:: How to complete this task ::
Please find the lines in the following records that hold "bonded", and copy them.

Stored data entries:
+ + + +
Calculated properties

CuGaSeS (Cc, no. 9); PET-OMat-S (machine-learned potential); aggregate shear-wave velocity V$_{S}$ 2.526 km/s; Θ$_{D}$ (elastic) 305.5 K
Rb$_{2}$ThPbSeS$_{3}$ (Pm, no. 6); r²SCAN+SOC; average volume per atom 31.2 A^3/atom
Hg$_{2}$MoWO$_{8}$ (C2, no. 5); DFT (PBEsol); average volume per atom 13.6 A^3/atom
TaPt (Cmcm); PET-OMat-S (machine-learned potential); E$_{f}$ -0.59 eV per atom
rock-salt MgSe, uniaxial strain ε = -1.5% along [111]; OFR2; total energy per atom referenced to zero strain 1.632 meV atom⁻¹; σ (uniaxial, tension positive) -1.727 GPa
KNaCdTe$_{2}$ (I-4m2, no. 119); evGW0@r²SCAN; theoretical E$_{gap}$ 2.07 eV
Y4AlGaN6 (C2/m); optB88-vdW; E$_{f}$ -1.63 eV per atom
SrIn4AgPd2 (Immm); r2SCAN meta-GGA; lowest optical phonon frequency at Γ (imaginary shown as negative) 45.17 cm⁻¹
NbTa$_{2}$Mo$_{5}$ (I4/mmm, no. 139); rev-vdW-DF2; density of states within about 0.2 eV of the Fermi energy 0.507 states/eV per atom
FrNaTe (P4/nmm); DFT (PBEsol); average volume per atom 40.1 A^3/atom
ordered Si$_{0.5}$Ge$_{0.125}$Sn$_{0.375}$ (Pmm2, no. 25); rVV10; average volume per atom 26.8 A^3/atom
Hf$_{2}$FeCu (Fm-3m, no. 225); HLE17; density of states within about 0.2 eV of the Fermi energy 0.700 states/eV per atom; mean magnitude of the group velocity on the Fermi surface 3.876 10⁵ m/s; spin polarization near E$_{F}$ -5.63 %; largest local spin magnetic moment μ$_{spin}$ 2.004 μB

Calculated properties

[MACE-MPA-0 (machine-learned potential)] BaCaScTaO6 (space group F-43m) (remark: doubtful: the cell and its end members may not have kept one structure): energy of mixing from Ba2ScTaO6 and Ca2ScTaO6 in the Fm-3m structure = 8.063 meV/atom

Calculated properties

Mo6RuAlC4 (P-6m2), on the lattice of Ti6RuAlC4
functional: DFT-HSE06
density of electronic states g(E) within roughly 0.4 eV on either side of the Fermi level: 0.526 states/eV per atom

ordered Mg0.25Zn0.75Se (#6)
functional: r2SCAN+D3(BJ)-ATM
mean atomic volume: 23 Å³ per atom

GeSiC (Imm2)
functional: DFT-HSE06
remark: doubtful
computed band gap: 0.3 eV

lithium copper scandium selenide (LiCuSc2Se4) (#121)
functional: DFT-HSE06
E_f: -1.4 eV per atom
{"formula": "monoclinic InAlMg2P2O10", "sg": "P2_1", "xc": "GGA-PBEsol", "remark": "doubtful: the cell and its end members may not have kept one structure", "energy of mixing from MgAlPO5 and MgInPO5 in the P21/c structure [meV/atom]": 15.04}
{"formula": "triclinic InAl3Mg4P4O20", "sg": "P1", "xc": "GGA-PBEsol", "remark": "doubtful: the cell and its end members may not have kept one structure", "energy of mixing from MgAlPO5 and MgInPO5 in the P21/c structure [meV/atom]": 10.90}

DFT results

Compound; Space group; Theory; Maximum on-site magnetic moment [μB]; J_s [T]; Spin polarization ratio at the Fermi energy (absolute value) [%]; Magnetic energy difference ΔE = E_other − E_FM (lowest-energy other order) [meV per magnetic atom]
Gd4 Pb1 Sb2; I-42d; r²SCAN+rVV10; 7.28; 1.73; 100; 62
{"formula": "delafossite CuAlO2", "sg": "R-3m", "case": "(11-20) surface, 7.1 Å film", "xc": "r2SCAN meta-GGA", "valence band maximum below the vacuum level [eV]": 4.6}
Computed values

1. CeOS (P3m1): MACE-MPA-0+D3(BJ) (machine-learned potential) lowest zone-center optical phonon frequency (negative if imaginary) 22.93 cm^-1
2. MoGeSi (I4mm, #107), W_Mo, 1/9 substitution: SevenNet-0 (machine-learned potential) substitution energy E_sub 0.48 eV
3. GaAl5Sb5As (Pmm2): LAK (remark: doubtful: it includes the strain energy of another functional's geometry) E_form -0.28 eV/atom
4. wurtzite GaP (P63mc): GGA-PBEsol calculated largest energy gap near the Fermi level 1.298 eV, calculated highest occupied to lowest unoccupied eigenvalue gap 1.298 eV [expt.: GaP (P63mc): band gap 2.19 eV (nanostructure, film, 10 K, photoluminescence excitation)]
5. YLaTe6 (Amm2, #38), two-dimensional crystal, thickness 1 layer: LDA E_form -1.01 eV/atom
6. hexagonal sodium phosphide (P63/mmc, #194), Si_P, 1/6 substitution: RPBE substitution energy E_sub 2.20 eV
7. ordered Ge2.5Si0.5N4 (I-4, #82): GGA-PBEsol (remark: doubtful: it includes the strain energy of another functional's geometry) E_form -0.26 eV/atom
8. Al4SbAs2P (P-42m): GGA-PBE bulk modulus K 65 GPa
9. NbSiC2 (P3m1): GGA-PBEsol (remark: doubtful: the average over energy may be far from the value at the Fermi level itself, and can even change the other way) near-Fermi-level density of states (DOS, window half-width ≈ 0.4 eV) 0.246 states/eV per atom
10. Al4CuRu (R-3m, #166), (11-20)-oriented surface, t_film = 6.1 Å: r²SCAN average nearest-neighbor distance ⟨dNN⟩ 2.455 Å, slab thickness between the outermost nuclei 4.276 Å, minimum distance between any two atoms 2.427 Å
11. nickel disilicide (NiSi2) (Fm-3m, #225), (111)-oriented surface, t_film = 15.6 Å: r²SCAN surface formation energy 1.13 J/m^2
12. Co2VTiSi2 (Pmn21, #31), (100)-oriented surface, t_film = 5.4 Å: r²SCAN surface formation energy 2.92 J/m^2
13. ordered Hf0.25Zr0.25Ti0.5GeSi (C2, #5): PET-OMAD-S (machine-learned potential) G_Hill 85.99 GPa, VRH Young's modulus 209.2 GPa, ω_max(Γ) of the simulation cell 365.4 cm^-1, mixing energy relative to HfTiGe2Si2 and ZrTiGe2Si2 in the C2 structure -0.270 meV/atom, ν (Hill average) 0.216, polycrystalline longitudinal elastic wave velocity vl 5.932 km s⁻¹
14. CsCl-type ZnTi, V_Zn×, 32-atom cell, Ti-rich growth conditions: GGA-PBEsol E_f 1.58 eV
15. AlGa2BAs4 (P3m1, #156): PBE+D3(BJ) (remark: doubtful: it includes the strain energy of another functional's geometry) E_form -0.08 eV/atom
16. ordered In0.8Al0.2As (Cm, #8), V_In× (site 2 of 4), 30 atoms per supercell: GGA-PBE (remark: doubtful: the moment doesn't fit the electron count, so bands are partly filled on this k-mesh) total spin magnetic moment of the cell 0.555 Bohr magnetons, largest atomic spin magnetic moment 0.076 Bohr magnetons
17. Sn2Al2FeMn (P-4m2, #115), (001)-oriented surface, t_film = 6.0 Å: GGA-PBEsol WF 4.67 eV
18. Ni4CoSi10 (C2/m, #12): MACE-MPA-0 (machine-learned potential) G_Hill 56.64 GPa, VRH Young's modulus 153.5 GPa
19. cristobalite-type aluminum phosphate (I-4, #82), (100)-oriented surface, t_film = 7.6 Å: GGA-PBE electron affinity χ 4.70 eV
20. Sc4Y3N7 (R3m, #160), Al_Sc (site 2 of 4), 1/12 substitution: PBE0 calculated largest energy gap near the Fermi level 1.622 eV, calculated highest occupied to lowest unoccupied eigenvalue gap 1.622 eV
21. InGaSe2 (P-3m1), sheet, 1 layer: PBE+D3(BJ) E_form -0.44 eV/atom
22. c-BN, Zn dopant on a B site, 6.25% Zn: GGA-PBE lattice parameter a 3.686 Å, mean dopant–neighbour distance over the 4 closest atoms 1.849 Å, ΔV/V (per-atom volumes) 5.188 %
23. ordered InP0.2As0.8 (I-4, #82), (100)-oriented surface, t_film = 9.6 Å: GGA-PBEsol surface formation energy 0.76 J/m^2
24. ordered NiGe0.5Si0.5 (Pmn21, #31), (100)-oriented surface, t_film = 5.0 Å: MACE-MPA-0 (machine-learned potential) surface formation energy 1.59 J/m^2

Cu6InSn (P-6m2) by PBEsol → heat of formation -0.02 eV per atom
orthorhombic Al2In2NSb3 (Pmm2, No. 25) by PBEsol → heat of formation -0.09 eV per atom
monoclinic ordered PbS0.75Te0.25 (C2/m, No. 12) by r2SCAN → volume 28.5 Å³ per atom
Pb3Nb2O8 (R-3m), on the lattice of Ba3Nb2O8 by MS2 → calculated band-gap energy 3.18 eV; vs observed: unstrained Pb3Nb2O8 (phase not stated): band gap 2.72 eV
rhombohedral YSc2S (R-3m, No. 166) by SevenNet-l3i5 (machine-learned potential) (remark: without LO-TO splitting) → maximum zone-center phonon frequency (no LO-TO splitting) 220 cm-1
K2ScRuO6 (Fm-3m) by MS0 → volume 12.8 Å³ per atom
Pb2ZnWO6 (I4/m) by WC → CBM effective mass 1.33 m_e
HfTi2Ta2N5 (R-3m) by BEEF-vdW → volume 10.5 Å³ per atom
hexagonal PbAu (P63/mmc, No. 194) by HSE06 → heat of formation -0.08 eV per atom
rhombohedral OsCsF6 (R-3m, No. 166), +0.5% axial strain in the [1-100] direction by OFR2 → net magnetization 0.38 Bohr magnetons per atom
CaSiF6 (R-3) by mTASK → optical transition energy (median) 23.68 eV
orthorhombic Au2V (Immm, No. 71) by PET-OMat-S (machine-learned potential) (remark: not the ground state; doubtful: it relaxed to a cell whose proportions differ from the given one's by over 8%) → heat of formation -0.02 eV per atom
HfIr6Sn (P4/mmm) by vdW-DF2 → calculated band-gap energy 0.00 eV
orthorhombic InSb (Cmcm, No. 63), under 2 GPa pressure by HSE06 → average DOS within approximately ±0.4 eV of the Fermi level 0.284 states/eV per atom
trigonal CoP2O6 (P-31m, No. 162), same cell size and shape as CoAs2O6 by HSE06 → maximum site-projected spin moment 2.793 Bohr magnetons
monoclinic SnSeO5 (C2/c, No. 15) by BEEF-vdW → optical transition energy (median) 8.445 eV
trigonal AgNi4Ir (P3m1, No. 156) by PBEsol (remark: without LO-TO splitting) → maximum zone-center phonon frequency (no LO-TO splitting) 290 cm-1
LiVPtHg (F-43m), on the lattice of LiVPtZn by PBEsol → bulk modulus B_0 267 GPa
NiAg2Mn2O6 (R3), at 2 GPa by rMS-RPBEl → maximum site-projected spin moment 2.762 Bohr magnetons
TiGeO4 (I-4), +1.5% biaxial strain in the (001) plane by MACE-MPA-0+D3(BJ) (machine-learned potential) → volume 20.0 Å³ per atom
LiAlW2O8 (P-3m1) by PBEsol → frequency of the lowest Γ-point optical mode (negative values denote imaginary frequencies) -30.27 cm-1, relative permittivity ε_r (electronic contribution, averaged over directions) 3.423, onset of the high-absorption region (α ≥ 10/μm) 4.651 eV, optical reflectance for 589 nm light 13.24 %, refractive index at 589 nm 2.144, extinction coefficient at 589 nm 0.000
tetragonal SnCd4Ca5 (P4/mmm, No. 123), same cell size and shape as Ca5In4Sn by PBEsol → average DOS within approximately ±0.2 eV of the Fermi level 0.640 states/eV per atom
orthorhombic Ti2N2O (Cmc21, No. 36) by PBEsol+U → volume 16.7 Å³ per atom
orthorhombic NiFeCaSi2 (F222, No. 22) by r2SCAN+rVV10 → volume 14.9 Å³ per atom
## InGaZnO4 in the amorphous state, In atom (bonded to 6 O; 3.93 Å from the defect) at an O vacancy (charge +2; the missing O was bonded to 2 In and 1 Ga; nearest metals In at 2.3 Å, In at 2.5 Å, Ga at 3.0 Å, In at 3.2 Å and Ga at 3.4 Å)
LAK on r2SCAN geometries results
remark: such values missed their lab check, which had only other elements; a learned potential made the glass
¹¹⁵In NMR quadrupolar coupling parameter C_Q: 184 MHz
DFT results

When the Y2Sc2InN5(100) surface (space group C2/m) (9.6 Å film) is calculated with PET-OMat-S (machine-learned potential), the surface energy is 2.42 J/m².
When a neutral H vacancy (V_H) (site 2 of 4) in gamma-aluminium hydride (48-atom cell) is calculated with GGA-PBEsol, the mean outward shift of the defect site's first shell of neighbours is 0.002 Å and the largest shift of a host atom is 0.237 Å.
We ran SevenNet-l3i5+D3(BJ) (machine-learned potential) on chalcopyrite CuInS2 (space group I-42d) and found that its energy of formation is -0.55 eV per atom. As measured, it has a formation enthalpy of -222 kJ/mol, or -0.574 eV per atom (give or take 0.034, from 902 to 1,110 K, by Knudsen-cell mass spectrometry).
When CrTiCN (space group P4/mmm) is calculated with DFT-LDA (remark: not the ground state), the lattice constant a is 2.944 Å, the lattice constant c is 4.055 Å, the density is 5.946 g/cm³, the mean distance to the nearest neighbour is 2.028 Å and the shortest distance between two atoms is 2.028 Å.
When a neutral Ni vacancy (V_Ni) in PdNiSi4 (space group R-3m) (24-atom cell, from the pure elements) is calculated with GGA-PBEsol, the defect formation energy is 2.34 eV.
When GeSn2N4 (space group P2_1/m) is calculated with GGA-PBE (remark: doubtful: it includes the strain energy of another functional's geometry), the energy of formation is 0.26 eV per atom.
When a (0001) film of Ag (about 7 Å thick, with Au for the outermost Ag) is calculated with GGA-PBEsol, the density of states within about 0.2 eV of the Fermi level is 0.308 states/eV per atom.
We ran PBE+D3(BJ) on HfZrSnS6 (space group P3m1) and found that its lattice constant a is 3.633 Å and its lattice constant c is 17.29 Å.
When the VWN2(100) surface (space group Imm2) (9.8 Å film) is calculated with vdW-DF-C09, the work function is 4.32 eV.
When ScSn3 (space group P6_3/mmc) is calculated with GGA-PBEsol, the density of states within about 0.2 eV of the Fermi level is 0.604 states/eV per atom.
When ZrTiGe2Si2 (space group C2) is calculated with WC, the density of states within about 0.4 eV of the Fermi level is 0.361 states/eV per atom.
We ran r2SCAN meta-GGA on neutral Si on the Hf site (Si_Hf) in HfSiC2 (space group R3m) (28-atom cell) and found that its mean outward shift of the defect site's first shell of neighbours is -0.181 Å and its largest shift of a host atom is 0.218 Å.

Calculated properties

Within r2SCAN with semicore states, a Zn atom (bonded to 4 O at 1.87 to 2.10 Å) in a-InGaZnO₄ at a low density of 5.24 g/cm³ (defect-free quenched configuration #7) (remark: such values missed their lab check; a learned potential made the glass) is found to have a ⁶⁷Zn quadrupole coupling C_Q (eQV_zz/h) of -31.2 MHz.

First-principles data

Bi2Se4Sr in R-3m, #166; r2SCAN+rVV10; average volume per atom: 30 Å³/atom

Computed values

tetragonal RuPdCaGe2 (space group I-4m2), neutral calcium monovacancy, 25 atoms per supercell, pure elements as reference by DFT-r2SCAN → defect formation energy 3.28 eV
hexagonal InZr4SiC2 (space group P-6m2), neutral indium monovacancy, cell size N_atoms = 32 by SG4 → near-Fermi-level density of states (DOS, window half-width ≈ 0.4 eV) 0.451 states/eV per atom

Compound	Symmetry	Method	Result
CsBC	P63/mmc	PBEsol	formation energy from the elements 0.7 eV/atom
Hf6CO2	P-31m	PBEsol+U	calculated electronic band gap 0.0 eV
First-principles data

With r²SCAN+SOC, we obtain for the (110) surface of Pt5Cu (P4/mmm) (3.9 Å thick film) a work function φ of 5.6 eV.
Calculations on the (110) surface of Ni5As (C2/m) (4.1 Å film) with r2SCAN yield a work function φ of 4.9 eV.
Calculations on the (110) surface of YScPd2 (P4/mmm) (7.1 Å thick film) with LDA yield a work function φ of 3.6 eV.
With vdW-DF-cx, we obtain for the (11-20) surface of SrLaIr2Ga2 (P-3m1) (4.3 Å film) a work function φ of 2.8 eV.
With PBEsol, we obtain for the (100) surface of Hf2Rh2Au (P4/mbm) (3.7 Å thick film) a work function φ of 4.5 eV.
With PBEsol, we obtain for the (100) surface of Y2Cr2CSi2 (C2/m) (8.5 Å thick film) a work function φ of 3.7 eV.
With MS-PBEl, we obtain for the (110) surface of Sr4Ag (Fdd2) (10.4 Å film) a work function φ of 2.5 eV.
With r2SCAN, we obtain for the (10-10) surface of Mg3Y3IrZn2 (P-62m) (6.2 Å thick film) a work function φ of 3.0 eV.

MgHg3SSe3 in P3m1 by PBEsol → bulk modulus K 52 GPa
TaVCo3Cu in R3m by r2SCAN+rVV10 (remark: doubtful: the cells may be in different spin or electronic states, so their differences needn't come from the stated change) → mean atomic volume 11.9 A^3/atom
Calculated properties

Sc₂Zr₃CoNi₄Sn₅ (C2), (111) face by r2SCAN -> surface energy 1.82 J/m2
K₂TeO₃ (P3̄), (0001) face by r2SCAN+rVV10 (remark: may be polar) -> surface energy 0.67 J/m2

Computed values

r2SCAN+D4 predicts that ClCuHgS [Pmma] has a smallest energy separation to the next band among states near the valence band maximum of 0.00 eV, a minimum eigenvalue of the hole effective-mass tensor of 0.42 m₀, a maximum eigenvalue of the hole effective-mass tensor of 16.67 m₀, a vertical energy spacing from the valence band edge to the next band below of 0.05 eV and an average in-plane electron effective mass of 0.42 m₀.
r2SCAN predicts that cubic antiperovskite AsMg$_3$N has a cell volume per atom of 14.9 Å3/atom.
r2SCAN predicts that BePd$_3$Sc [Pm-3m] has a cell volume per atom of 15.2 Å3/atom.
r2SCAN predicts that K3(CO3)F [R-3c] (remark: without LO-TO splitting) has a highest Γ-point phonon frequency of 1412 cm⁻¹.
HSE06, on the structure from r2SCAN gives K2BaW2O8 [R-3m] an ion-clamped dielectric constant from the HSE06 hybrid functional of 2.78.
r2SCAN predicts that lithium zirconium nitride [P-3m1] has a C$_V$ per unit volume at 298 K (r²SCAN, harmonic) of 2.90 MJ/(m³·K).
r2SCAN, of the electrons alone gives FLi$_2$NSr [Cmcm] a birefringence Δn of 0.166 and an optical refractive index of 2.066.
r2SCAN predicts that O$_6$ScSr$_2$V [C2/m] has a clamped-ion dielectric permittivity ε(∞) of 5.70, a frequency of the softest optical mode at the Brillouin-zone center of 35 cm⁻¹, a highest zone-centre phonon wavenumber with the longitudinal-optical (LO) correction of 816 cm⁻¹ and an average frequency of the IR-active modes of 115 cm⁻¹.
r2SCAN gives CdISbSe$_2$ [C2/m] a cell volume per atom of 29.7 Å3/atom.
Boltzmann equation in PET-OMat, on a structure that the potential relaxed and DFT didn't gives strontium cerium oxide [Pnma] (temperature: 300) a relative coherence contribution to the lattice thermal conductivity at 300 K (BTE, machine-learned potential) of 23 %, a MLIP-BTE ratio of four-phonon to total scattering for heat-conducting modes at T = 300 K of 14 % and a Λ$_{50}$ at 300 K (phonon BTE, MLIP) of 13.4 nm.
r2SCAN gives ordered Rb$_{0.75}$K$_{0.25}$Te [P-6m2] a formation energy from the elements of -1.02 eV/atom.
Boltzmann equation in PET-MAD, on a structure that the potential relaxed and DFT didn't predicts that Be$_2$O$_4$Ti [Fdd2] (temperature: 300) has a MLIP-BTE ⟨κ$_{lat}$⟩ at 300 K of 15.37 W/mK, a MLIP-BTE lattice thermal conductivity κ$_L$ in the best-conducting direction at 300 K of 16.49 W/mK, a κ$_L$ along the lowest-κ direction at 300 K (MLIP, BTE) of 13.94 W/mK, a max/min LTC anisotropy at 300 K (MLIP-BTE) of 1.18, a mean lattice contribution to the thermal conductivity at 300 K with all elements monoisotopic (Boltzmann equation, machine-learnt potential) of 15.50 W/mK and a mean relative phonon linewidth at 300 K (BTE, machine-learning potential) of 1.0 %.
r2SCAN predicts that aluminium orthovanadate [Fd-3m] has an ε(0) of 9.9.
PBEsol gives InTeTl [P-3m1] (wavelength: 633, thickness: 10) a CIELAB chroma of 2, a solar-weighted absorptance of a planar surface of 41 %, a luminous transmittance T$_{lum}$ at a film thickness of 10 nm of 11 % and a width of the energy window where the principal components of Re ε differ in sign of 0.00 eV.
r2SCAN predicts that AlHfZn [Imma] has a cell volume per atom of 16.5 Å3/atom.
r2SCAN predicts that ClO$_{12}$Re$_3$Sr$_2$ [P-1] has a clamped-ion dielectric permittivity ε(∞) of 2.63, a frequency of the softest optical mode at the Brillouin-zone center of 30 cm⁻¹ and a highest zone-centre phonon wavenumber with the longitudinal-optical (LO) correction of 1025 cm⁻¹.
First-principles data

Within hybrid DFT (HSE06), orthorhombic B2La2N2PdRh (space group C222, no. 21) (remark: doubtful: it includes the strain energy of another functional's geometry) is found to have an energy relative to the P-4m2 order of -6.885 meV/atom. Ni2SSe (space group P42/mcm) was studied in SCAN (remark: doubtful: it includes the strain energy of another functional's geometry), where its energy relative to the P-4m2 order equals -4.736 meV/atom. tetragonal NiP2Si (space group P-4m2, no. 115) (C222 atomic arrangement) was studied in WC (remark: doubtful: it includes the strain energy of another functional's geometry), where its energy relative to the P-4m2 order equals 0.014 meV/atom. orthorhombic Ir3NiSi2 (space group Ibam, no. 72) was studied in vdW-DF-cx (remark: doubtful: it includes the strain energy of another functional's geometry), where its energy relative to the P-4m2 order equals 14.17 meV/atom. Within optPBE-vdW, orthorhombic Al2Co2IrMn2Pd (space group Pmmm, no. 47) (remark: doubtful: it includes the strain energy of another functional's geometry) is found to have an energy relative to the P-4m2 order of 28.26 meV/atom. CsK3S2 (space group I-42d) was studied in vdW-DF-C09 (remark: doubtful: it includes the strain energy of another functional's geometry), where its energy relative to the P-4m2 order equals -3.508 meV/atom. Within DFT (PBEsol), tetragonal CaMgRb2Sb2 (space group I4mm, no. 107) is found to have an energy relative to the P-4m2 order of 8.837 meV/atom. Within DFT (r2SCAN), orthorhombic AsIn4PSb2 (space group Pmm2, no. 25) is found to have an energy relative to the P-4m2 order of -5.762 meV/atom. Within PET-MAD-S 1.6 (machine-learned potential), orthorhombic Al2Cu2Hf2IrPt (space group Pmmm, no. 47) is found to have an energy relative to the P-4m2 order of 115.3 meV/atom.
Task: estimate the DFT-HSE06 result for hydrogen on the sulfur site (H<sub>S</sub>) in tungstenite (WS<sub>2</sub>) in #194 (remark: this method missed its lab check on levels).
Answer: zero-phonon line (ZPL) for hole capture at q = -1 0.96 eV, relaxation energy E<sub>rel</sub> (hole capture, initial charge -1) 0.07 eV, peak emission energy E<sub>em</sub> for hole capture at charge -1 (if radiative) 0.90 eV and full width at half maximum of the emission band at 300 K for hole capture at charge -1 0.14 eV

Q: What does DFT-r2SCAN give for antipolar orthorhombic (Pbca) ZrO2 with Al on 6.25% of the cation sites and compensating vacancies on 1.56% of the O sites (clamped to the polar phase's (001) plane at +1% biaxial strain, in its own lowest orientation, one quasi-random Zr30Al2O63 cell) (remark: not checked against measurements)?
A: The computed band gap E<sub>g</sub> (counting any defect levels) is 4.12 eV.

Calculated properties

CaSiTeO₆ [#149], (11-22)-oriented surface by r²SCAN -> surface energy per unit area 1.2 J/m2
+ + + +
:: Result for this task ::
## InGaZnO4 in the amorphous state, In atom (bonded to 6 O; 3.93 Å from the defect) at an O vacancy (charge +2; the missing O was bonded to 2 In and 1 Ga; nearest metals In at 2.3 Å, In at 2.5 Å, Ga at 3.0 Å, In at 3.2 Å and Ga at 3.4 Å)
Within r2SCAN with semicore states, a Zn atom (bonded to 4 O at 1.87 to 2.10 Å) in a-InGaZnO₄ at a low density of 5.24 g/cm³ (defect-free quenched configuration #7) (remark: such values missed their lab check; a learned potential made the glass) is found to have a ⁶⁷Zn quadrupole coupling C_Q (eQV_zz/h) of -31.2 MHz.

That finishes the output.